More and more U.S. manufacturers are embracing 3D printing, but serious technical limitations are still a drag on the industry: There are limits to what kinds of materials can be used. The product doesn't always look like the design. The printing process can be long, and the workflow for 3D design can be cumbersome.
Stratasys has already started to tackle some of these problems with more sophisticated 3D printing hardware like the J750. Now, it's addressing workflow and connectivity challenges with a new software strategy. The company on Monday is unveiling its new app, the GrabCAD Print, that will allow product designers, engineers and 3D printer operators to easily prepare, schedule and monitor 3D printing jobs.
Stratasys launches J750 3D printer: Here's a look at what it can do
Stratasys is making GrabCAD Print available in beta later this summer with additional releases planned throughout the year. The new app takes advantage of Stratasys' 2014 acquisition of GrabCAD, the cloud-based platform where more than 3 million designers and engineers share best practices for computer-aided drafting (CAD) and insights on modeling techniques.
Producing a more fluid, efficient design process could help Stratasys bolster its business in a challenging market environment. Last week, the company announced first quarter 2016 results that, its leaders said, reflect overall 3D printing market weakness -- revenue declined 3 percent year over year to $167.9 million.
Still, CEO David Reis said the company is committed to transforming its business with new technologies. "These products will support our long-term strategy to develop a comprehensive solutions-based business," he said in a statement.
Paul Giaconia, vice president of software products and strategy at Stratasys, told ZDNet that the company's comprehensive strategy has to include software.
"We've articulated a solution strategy in the last couple years really around not just a piece of hardware but creating an experience that's easy, solves a problem, and gets the job done," he said.

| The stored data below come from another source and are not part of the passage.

Relaxed structures from a DFT study of randomly placed C atoms on Si sites in NiSi2 (Fm-3m); 12.1 per 100 lattice sites, or 18% of the Si sites

They can include metastable forms, forms that only their symmetry keeps from distorting, and reference structures, such as a clean host or a free molecule. Many lattices were held, and may come from another functional. Learned potentials proposed many of the starting structures, and made any amorphous part.

A periodic cell (25 C, 69 Ni and 113 Si atoms), relaxed in PBEsol with the lattice free:
207
Lattice="5.2983 -8.0534 8.0027 -10.6777 -8.1009 -2.6612 7.7246 -7.8361 -10.3043" pbc="T T T"
Si -1.564 -14.701 -11.595
Ni -3.14 -13.446 -10.569
Ni -0.284 -16.107 -10.273
Ni 2.703 -13.434 -10.288
Ni 4.766 -10.174 -10.331
Ni -1.812 -17.904 -9.399
C 3.474 -8.988 -9.337
C -0.862 -11.575 -9.234
Si 6.56 -9.453 -9.239
Si -1.726 -14.454 -9.021
Si 4.306 -12.156 -8.968
Si 1.331 -11.987 -9.001
Si 0.838 -17.543 -8.866
Si -3.89 -12.1 -8.891
Si 1.06 -14.67 -8.847
Si 3.585 -14.909 -8.681
C -1.464 -16.242 -8.638
Ni 7.603 -11.308 -8.307
Ni 4.875 -8.023 -8.234
Ni -3.375 -16.266 -7.942
Ni -0.361 -13.085 -7.883
Ni 2.787 -10.6 -7.879
Ni -5.439 -13.275 -7.668
Ni -2.214 -11.157 -7.647
Ni 2.158 -16.25 -7.412
Ni 4.844 -13.757 -7.149
C 0.321 -19.744 -7.018
Si -1.301 -16.818 -6.878
Si 6.537 -9.473 -6.923
Si 8.908 -12.137 -6.665
C 3.417 -14.99 -6.632
Si 6.275 -6.715 -6.641
Si 6.479 -12.193 -6.487
Si -6.758 -11.822 -6.48
Si 4.018 -11.763 -6.452
Si -3.732 -9.648 -6.477
Si 3.994 -9.209 -6.48
Si 3.891 -6.492 -6.511
Si -4.036 -14.73 -6.389
Si 1.387 -12.14 -6.449
Si -1.147 -9.434 -6.399
Si 1.471 -9.345 -6.412
Si -3.829 -12.212 -6.262
Si 6.591 -14.683 -6.115
Si -1.09 -14.569 -6.14
Si 3.596 -20.083 -5.977
Si 3.564 -17.441 -5.971
Si -1.203 -12.164 -5.963
Ni 1.439 -19.383 -5.594
Si 0.733 -16.675 -5.646
Ni 3.027 -13.504 -5.49
Ni 4.751 -15.67 -5.224
Ni 5.488 -10.509 -5.167
Ni -2.582 -8.028 -5.226
Ni 2.723 -7.863 -5.066
Ni -5.142 -10.782 -5.016
Ni 0.208 -10.648 -5.044
C 0.094 -15.126 -4.768
Ni -2.682 -13.544 -4.704
Ni 7.872 -13.292 -4.699
C 3.105 -18.776 -4.579
C -6.924 -11.672 -4.611
Si 9.173 -11.233 -4.482
Ni -0.681 -18.147 -4.082
Ni 9.86 -14.98 -4.065
Si 1.339 -13.949 -4.122
Si -8.965 -9.311 -4.144
Si -6.319 -9.036 -4.077
Si -1.29 -6.477 -3.959
Si 3.803 -11.916 -3.905
C 6.105 -8.731 -3.885
Si 1.287 -6.449 -3.861
Si 1.258 -3.796 -3.917
Si 1.753 -17.687 -3.79
Si 6.281 -17.027 -3.774
Si -3.787 -9.365 -3.778
Si -1.163 -9.287 -3.8
Si 4.184 -9.128 -3.813
Si 6.614 -19.967 -3.663
Si 8.879 -17.049 -3.673
Si 6.105 -14.506 -3.701
Si 1.422 -9.22 -3.739
Si -3.851 -6.646 -3.749
Si 3.945 -6.483 -3.71
Si 0.71 -20.064 -3.557
Si -1.445 -15.252 -3.641
Si -1.051 -12.084 -3.569
Ni 7.541 -9.901 -3.605
Si 3.271 -15.247 -3.523
Si 6.283 -11.963 -3.504
Si -4.399 -14.43 -3.428
C 11.838 -14.936 -3.256
Ni -6.171 -12.704 -3.29
Si -3.993 -12.011 -3.277
Si 3.872 -19.98 -3.165
C -2.16 -16.941 -3.15
C 8.753 -13.89 -3.07
Ni -7.469 -10.6 -3.119
C 0.537 -12.841 -2.89
Ni 10.06 -12.567 -2.679
Ni -10.418 -8.383 -2.701
Ni -2.553 -5.086 -2.66
Ni 7.747 -15.502 -2.558
Ni -2.322 -10.645 -2.467
Ni 2.893 -10.41 -2.462
Ni -0.06 -7.743 -2.498
Ni 4.645 -13.446 -2.389
Ni 2.514 -5.111 -2.402
Ni 5.598 -18.504 -2.313
Ni -5.042 -8.004 -2.343
Ni 5.451 -7.879 -2.218
Ni 0.45 -18.429 -1.96
Ni -0.86 -13.858 -1.964
C 6.85 -10.979 -2.031
Ni 2.253 -16.631 -1.858
C 3.298 -12.198 -1.745
Ni -2.769 -15.318 -1.613
C -4.621 -14.713 -1.58
C -3.731 -6.443 -1.639
Si 1.398 -11.994 -1.484
Si 11.601 -14.574 -1.43
Si -9.216 -9.74 -1.375
Si -1.523 -17.323 -1.344
Si -7.242 -12.144 -1.282
Si 8.432 -11.671 -1.343
C -3.767 -11.65 -1.35
Si -6.538 -9.467 -1.295
Si 3.805 -6.626 -1.273
Si -3.989 -4 -1.32
Si -1.304 -19.882 -1.192
Si 0.999 -14.811 -1.183
Si 9.128 -14.234 -1.214
Si -1.256 -9.184 -1.153
Si 1.345 -9.208 -1.234
Si -1.38 -3.798 -1.185
Si 6.874 -17.094 -1.125
Si 3.774 -15.091 -1.098
Si 6.346 -14.361 -1.057
Si -4.023 -9.726 -1.053
Si -6.619 -6.851 -1.112
Si -1.874 -6.741 -1.088
Si 4.048 -17.623 -0.957
Si 6.765 -9.395 -0.99
Si 4.145 -9.273 -0.977
Si 1.156 -6.487 -1.049
Ni 4.872 -11.472 -0.904
Si 1.115 -3.973 -0.914
C 1.783 -18.052 -0.589
C -1.901 -14.049 -0.471
Si -1.959 -12.055 -0.475
Ni -3.916 -13.447 -0.249
Ni 0.425 -16.716 -0.102
Ni 2.534 -13.484 -0.093
Ni 0.052 -10.713 -0.065
Ni -5.6 -11.151 0.103
Ni 2.688 -7.933 0.17
Ni 5.388 -16.055 0.285
Ni 7.882 -13.124 0.289
Ni -0.492 -5.436 0.263
C 5.638 -10.102 0.388
Ni -2.763 -8.434 0.371
C -1.661 -3.715 0.774
C 1.737 -3.431 0.772
Si 3.93 -12.114 1.107
Si 4.156 -6.394 1.182
Si -1.27 -17.196 1.305
Si 1.199 -14.911 1.312
C -2.617 -12.408 1.3
Si 1.265 -12.118 1.279
Si 6.497 -11.594 1.321
Si 3.914 -14.638 1.44
Si -1.612 -14.043 1.403
Si 1.351 -9.388 1.36
Si 6.647 -14.6 1.546
Si -4.284 -9.683 1.5
Si -1.288 -9.703 1.532
Si 1.125 -6.71 1.469
Si -6.94 -12.396 1.557
Si 4.357 -9.266 1.589
Si -1.503 -6.973 1.591
Si -4.189 -14.739 1.707
Si -4.462 -12.263 1.755
Ni 2.808 -10.734 2.438
Ni 5.697 -7.691 2.587
Ni -2.471 -15.778 2.666
Ni 5.279 -13.169 2.669
Ni 0.16 -13.498 2.777
Ni -2.851 -10.982 2.789
Ni 7.946 -10.515 2.828
Ni 2.702 -5.724 2.8
Ni 0.026 -8.253 2.863
Ni -5.675 -13.818 3.191
Si 1.445 -11.967 3.871
Si 1.695 -9.472 3.928
Si -1.279 -12.109 4.016
Si -1.57 -9.489 4.03
Si 4.031 -7.049 4.036
Si 4.042 -11.731 4.082
Si 6.572 -9.213 4.07
Si 1.392 -6.927 4.147
Si -3.912 -14.829 4.235
Si -1.143 -14.675 4.226
C 2.92 -8.35 4.813
Ni 0.086 -10.616 5.216
Ni -2.567 -13.474 5.555
Ni 5.358 -10.54 5.624
Si 3.757 -8.959 6.434

A periodic cell (25 C, 69 Ni and 113 Si atoms), relaxed in PBEsol with the lattice free:
207
Lattice="7.9811 7.9307 -5.8044 -10.3633 7.7966 -2.6906 -0.2456 7.4778 13.471" pbc="T T T"
Si -1.089 14.526 -7.183
Ni -2.438 13.215 -5.974
Si -5.972 12.059 -4.997
C -0.67 9.242 -4.885
C -3.116 11.794 -4.669
Si 6.533 6.642 -4.619
Si 3.918 9.095 -4.595
Si 1.149 8.841 -4.481
Si -1.257 11.446 -4.519
Si 1.348 11.824 -4.49
Si 3.938 11.667 -4.402
Si -1.25 14.424 -4.444
Si 1.332 14.349 -4.292
Si -1.243 16.909 -4.253
Si -5.95 9.286 -4.176
Si 6.606 9.335 -4.211
C -4.124 8.865 -4.03
Si -3.756 13.499 -4.045
Ni -2.236 9.382 -3.844
C -6.279 11.002 -3.51
Ni -4.152 10.837 -3.255
Si 1.025 6.75 -3.21
Ni 2.466 10.298 -3.201
Ni 5.116 7.69 -3.12
Ni -0.179 12.967 -3.02
Ni -2.534 15.655 -2.921
Ni 3.124 6.021 -2.784
Ni -5.068 7.914 -2.474
Ni -7.966 10.694 -2.442
C -3.691 14.083 -2.233
C -2.647 10.296 -2.141
Si 3.887 11.605 -1.865
Si 3.688 8.869 -1.804
Si -1.237 8.979 -1.752
Si 1.322 11.77 -1.789
Si -5.935 11.856 -1.828
Si 1.265 14.528 -1.76
C 4.838 6.067 -1.712
Si 1.189 9.043 -1.746
Si 6.441 8.978 -1.671
Si -1.445 11.633 -1.619
Si -1.818 14.01 -1.56
Si -1.058 16.989 -1.64
C 1.613 6.064 -1.478
Ni -4.597 15.787 -1.529
Si -1.378 4.184 -1.408
Si -3.848 4.045 -1.346
Si -6.448 6.6 -1.282
Ni -0.106 7.047 -1.251
Si -6.601 9.17 -1.258
Si -9.126 9.218 -1.156
C -1.772 6.196 -1.062
Si -3.688 6.671 -1.117
Si -3.813 9.245 -1.109
Ni -3.622 12.363 -1.129
C -3.002 16.951 -1.09
Si 1.097 4.367 -0.967
C 0.378 15.956 -0.888
Ni 2.684 13.101 -0.453
Ni 5.024 10.265 -0.435
Ni 0.067 10.523 -0.432
Ni 2.201 7.493 -0.249
Ni -5.339 10.536 -0.011
Ni -0.032 0.183 0.057
Ni -2.508 2.686 0.067
Ni -5.135 5.289 0.117
Si 4.393 6.392 0.132
Ni -7.821 7.813 0.136
Ni -2.104 7.973 0.155
Ni -0.85 15.041 0.366
Ni -0.878 5.268 0.5
Si 1.385 16.883 0.466
Ni -2.037 17.381 0.59
Si -1.271 19.538 0.624
Si -2.508 13.532 0.71
Si -3.972 16.164 0.72
Si 3.687 8.854 0.783
Si 1.22 14.314 0.929
Si 0.968 8.969 1.037
C -1.002 9.41 0.96
Si 3.781 11.519 0.96
Si 1.302 11.78 0.967
Si 4.09 14.207 1.018
Si -3.727 19.148 0.961
Si -1.334 11.367 1.115
Si 6.59 10.867 1.223
Si -3.872 11.617 1.214
Si -6.718 11.854 1.172
Si -4.012 9.058 1.333
Si -7.074 14.285 1.264
Si 0.827 3.995 1.467
Si 1.069 6.413 1.539
Si -3.7 6.463 1.473
Si -6.583 9.223 1.542
C -1.185 3.514 1.568
C -1.823 6.509 1.613
C -3.829 14.489 1.598
C -0.754 16.492 1.64
Ni 0.075 18.192 1.856
Ni -2.497 20.923 2.017
Ni 2.653 15.603 2.073
Ni -5.252 17.71 2.113
Ni -0.353 13.225 2.218
Ni -0.664 7.894 2.262
Ni -5.214 13.168 2.347
Ni 2.393 10.166 2.359
Ni 5.185 12.586 2.368
Ni -2.14 15.389 2.42
Ni -2.367 4.773 2.558
Ni -2.584 10.228 2.627
Ni -8.269 10.758 2.563
Ni -5.124 7.623 2.715
Ni -0.097 2.708 3.128
Si 3.994 8.631 3.181
Ni 1.56 4.996 3.434
Si -3.84 19.34 3.371
Si -1.191 19.503 3.371
Si 1.195 11.851 3.487
Si -0.906 16.959 3.498
Si 3.754 11.487 3.649
Si 3.714 14.198 3.615
Si -3.757 14.31 3.628
Si 1.104 14.616 3.616
Si -3.799 16.726 3.604
C -1.564 13.93 3.718
Si 1.098 8.868 3.772
Si -6.531 11.643 3.799
Si -3.976 11.695 3.761
Si -1.3 11.767 3.753
Si -6.688 14.256 3.759
Si -6.505 16.755 3.807
Si -0.122 6.474 3.949
Si -9.795 12.12 3.86
Si -3.876 8.921 4.104
Si -1.34 9.07 4.136
Si -3.664 6.301 4.152
C -1.807 5.739 4.437
Si -1.463 3.893 4.646
C 0.468 3.991 4.644
C 0.254 16.059 4.619
Ni -2.44 18.101 4.729
Ni 5.233 15.622 4.79
Ni 2.726 18.312 4.808
Ni 0.159 10.647 5.117
Ni -7.917 12.941 5.146
Ni -2.625 13.018 5.072
Ni -5.165 15.466 5.103
Ni -5.124 10.452 5.229
Ni 2.026 13.18 5.152
Ni -0.584 14.416 5.323
Ni 1.687 7.281 5.41
Ni -2.449 7.691 5.641
Si 1.349 16.879 5.906
Si 3.739 11.488 6.073
Si 3.861 14.22 6.098
Si -1.159 16.634 6.071
Si -3.942 19.368 6.086
Si -1.316 19.458 6.145
Ni -0.501 6.388 6.243
C 1.884 11.168 6.195
Si 6.5 14.28 6.196
Si 3.874 16.847 6.208
Si 1.324 19.455 6.196
Si -3.644 16.764 6.258
Si 1.395 9.272 6.455
Si -6.557 11.668 6.5
Si -1.285 11.821 6.525
C 1.052 14.15 6.538
Si -6.524 14.309 6.543
Si -1.128 9.278 6.633
Si -3.866 11.756 6.569
Si -9.089 14.327 6.569
Si -3.826 14.258 6.597
Si -6.318 17.02 6.611
Si -3.962 9.087 6.675
C 1.164 6.412 7.087
C -2.045 6.331 7.302
Ni 5.135 12.791 7.303
Ni 2.335 15.425 7.31
Ni 1.16 12.374 7.409
Ni -0.017 18.084 7.388
Si -0.605 13.875 7.562
Ni -2.182 15.459 7.682
Ni -4.608 18.08 7.781
Ni -5.274 13.017 7.922
Ni 0.207 8.022 7.986
Ni 2.648 10.412 7.964
Ni -2.544 10.476 7.967
Ni -7.741 15.626 8.046
Si 3.656 13.96 8.657
Si -1.453 6.546 9.068
C 0.106 12.926 9.067
Si -4.039 9.068 9.227
Si -6.607 11.517 9.174
Si -3.759 14.521 9.191
Si -3.987 11.716 9.26
Si -9.221 14.277 9.338
Si -1.319 9.13 9.369
Si -6.543 14.163 9.418
Si 1.372 9.272 9.468
Si -1.356 11.8 9.494
Si 1.723 11.807 9.603
Ni -7.962 12.859 10.632
Ni -2.883 12.998 10.704
Ni -0.046 10.452 10.858
Si -1.438 8.975 12.037
Si 1.169 9.017 12.179

A periodic cell (25 C, 69 Ni and 113 Si atoms), relaxed in PBEsol with the lattice free:
207
Lattice="-2.687 -13.1475 -0.0935 -11.0485 2.6323 -8.0229 5.138 -2.6762 -12.8684" pbc="T T T"
Ni -8.559 -13.152 -20.919
C -7.718 -8.985 -19.925
Si -7.012 -3.946 -19.613
Si -4.509 -1.352 -19.591
Si -7.2 -11.989 -19.505
Ni -8.236 -10.243 -18.382
Ni -6.923 -5.984 -18.43
Ni -5.725 -2.632 -18.161
Ni -5.907 -13.442 -18.1
Ni -5.404 -7.751 -17.834
Si -9.707 -11.785 -17.278
Si -4.252 -4.069 -17.177
Si -7.087 -11.759 -17.022
Si -1.561 -4.192 -17.009
Si -7.279 -4.066 -16.983
Si -7.336 -1.471 -16.983
Si -4.47 -12.029 -16.889
Si -4.39 -9.472 -16.817
Si -1.934 -9.341 -16.761
Si -6.961 -9.118 -16.817
C -6.901 -7.091 -16.772
C -4.339 -1.651 -16.842
Si -1.585 -1.391 -16.819
Si -3.642 -6.864 -16.695
C -1.821 -6.147 -16.681
Ni -5.658 -5.638 -16.27
Ni -5.725 -0.179 -16.004
Ni -2.928 -2.87 -15.805
Ni -5.73 -10.745 -15.475
Ni -8.247 -7.795 -15.491
Ni -0.158 -5.324 -15.486
Ni -3.147 -13.177 -15.364
Ni -8.493 -2.751 -15.436
Ni -3.449 -8.55 -14.968
Si -9.511 -11.814 -14.752
Si -1.921 -6.673 -14.763
Si -4.439 -4.251 -14.686
Si -4.5 -1.625 -14.736
Si -7.155 -4.594 -14.59
Si -9.551 -9.335 -14.468
Si -7.053 -1.285 -14.455
Si -7.069 -12.225 -14.364
Si -4.699 -6.647 -14.402
Si 1.107 -9.273 -14.279
Si -1.624 -14.458 -14.183
Si -1.584 -11.811 -14.198
Si -7.08 -9.44 -14.221
Si -1.322 -9.011 -14.174
Si -9.723 -4.329 -14.234
Si -1.583 -3.978 -14.179
Si -1.855 -1.52 -14.197
Ni 1.14 -11.48 -14.119
Si 1.112 -6.666 -14.104
Si -4.275 -11.761 -13.956
C -4.492 -9.854 -14.028
Si 1.112 -3.99 -13.977
Ni -5.928 -3.004 -13.511
Si -7.265 -6.754 -13.441
Ni -10.311 -7.578 -13.341
Ni -3.082 -5.41 -13.253
Ni -5.441 -8.35 -13.152
Ni -2.809 -10.251 -13.004
Ni -7.826 0.383 -12.963
Ni -0.214 -13.14 -12.9
Ni -8.377 -10.965 -12.891
Ni 2.551 -5.437 -12.792
Ni -0.343 -2.575 -12.765
Ni -3.629 -0.732 -12.809
Ni 0.154 -8.101 -12.487
C -5.002 -12.454 -12.417
C 1.315 -9.765 -12.352
C -10.402 -6.201 -12.101
Si 3.186 -9.73 -12.012
Si -9.747 -9.33 -11.97
Ni -9.491 -4.549 -11.955
Si -7.269 -4.065 -12.023
Si -4.297 -3.853 -12.038
C -4.824 -1.958 -12.034
Si -10.068 -1.761 -12
Si 1.363 -11.754 -11.89
Si -1.583 -6.589 -11.92
Si -6.662 -1.301 -11.876
Si -4.234 -6.801 -11.815
Si 1.136 -14.447 -11.677
C -7.508 -5.924 -11.709
Si -1.589 -14.441 -11.584
Si -1.527 -11.676 -11.629
Si -7.139 -9.201 -11.639
Si -1.496 -0.843 -11.605
Si -6.457 -11.669 -11.549
Si -1.576 -9.16 -11.462
Si 3.798 -3.979 -11.526
C -6.55 0.729 -11.482
Si -4.175 -9.281 -11.401
Si -0.686 -4.327 -11.32
Ni -8.978 -7.315 -11.209
Si 1.385 -6.71 -11.146
Ni -5.716 -5.261 -10.826
Ni -11.402 -10.108 -10.688
Ni -8.308 -2.568 -10.713
Ni -3.307 -2.137 -10.708
Ni 0.216 -10.274 -10.611
Ni -11.231 -5.575 -10.533
Ni -5.027 -0.248 -10.516
Ni -2.772 -7.789 -10.206
C 0.463 -5.348 -10.222
Ni 2.482 -2.659 -10.178
Ni -2.76 -12.867 -10.085
Si -9.838 -11.674 -9.937
Ni -5.767 -10.073 -9.898
C 2.413 -7.672 -9.858
Si -7.302 -6.571 -9.789
Ni -1.58 -5.767 -9.727
Si -4.478 -3.802 -9.596
Si -9.723 -3.995 -9.511
Si -9.981 -8.877 -9.447
Si -4.433 -6.425 -9.377
Si -9.643 -1.271 -9.394
Si -7.001 -1.211 -9.413
Si -6.941 -3.817 -9.335
Si -1.982 -3.595 -9.315
Si -9.699 1.421 -9.337
Si -12.575 -8.852 -9.244
Si -1.173 -11.488 -9.122
Si 1.402 -11.536 -9.086
Si -9.796 -6.519 -9.096
Si -1.445 -1.272 -9.13
Si -7.076 -11.669 -8.998
Si 1.518 -9.008 -8.858
C -1.387 -7.469 -8.865
Si 1.153 -4.214 -8.897
Si 1.263 -1.236 -8.934
Si -4.091 -8.957 -8.788
Si -3.715 -0.858 -8.74
Si -4.154 -11.598 -8.648
Ni 0.422 -6.683 -8.641
C -7.025 -9.436 -8.541
Ni -8.779 -10.363 -8.371
Ni -6.052 -7.813 -8.369
Ni -5.442 -2.275 -8.276
Ni -8.244 -5.208 -8.087
Ni -8.225 0.125 -8.082
Ni -3.412 -4.91 -8.001
Ni -10.928 -2.635 -8.007
Ni 0.106 -13.077 -7.881
C -1.672 -10.437 -7.686
Ni -0.146 -2.667 -7.706
Ni -11.307 -7.572 -7.629
Si -1.17 -8.701 -7.457
Si -1.758 -6.293 -7.358
C 0.64 -8.269 -7.344
Ni -6.117 -12.5 -7.038
Ni -3.462 -10.026 -6.956
C -4.157 -12.282 -6.87
C -7.709 -11.431 -6.866
Si -4.455 -6.65 -6.885
Ni 0.141 -5.052 -6.791
Si -5.135 -3.98 -6.795
Si -9.423 -1.369 -6.764
Si -6.791 -1.218 -6.774
Si -9.837 -9.14 -6.729
C -6.969 -4.49 -6.71
Si -9.642 -3.957 -6.699
Si -6.925 -9.693 -6.645
Si -6.956 -6.489 -6.58
Si -1.87 -3.987 -6.565
Si -1.497 -1.039 -6.576
Si -6.914 1.349 -6.622
Si -9.617 -6.5 -6.547
Si -4.173 -1.578 -6.481
Si 1.436 -1.192 -6.421
Si -0.986 -11.458 -6.299
Si 1.625 -3.567 -6.069
C -5.166 -9.817 -6.048
Ni -2.623 -7.73 -5.767
Ni -2.651 -12.864 -5.57
Ni -7.903 -2.906 -5.648
Ni -8.244 -8.068 -5.45
Ni -5.352 0.059 -5.337
Ni -4.684 -11.459 -5.188
Ni -2.537 -2.389 -5.139
Ni -5.974 -4.967 -4.891
C 0.246 -5.925 -4.841
Si -4.225 -8.955 -4.735
C -2.388 -4.327 -4.685
Si -1.214 -9.104 -4.557
Si -1.596 -6.039 -4.638
Si -4.239 -6.498 -4.223
Si -4.12 -3.926 -4.158
Si -6.743 -11.748 -4.034
Si -6.986 -9.302 -3.997
Si -4.036 -1.246 -3.872
Si -1.161 -1.182 -3.888
Si 1.45 -1.166 -3.919
Si -1.96 -11.69 -3.801
C -3.749 -12.453 -3.746
C -4.249 -9.61 -3.022
Ni -5.529 -7.946 -2.886
Ni -2.293 -9.781 -2.735
Ni -2.71 -5.313 -2.713
Ni 0.098 -2.6 -2.665
Ni -2.715 0.084 -2.53
Si -4.158 -11.196 -2.079
Si -1.236 -6.484 -1.462
Si -1.296 -3.94 -1.433
Si -1.325 -1.322 -1.246
Si -1.637 -8.885 -0.895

Creating that experience starts with a more efficient workflow for designers. GrabCAD Print works with all Stratasys printers and can natively read several popular CAD formats including PTC Creo, Dassault Systèmes' SOLIDWORKS, CATIA and Autodesk Inventor. Previously, designers had to export their designs to an STL file, which gives an intermediate translation of the design. Typically, a file could require even further modifications, depending on the printer. GrabCAD Print eliminates those steps.
"If I need a prototype, it really should as simple as file-print from my CAD system," Giaconia said, regardless of what printer's being used.
Because the app can natively read CAD files, it also helps produce a better finished product that more closely resembles the design. Using STL files, by comparison, can only approximate details like color and texture. Combining the software with a printer like the J750 creates a better "link between digital and physical," Giaconia explained.
The app also creates more connectivity. That starts by allowing designers to schedule a print job and allowing the printer operator to manage the schedule of jobs lined up on his network of printers. It also gives those involved the ability to check on the status of a print job.
Without this sort of software, "if you want to understand the status of a job on a printer that's been runnig for several hours, you have to physically go there," Giaconia said.
Increased connectivity also allows a firm to collect business intelligence from its printers. That could, for instance, allow a firm to monitor how much use it's getting out of the printers and more efficiently budget for materials.
Stratasys plans to work with CAD solution providers, starting with PTC and Solidworks, to build more content authoring tools and simplify the CAD-to-3D print workflow even further.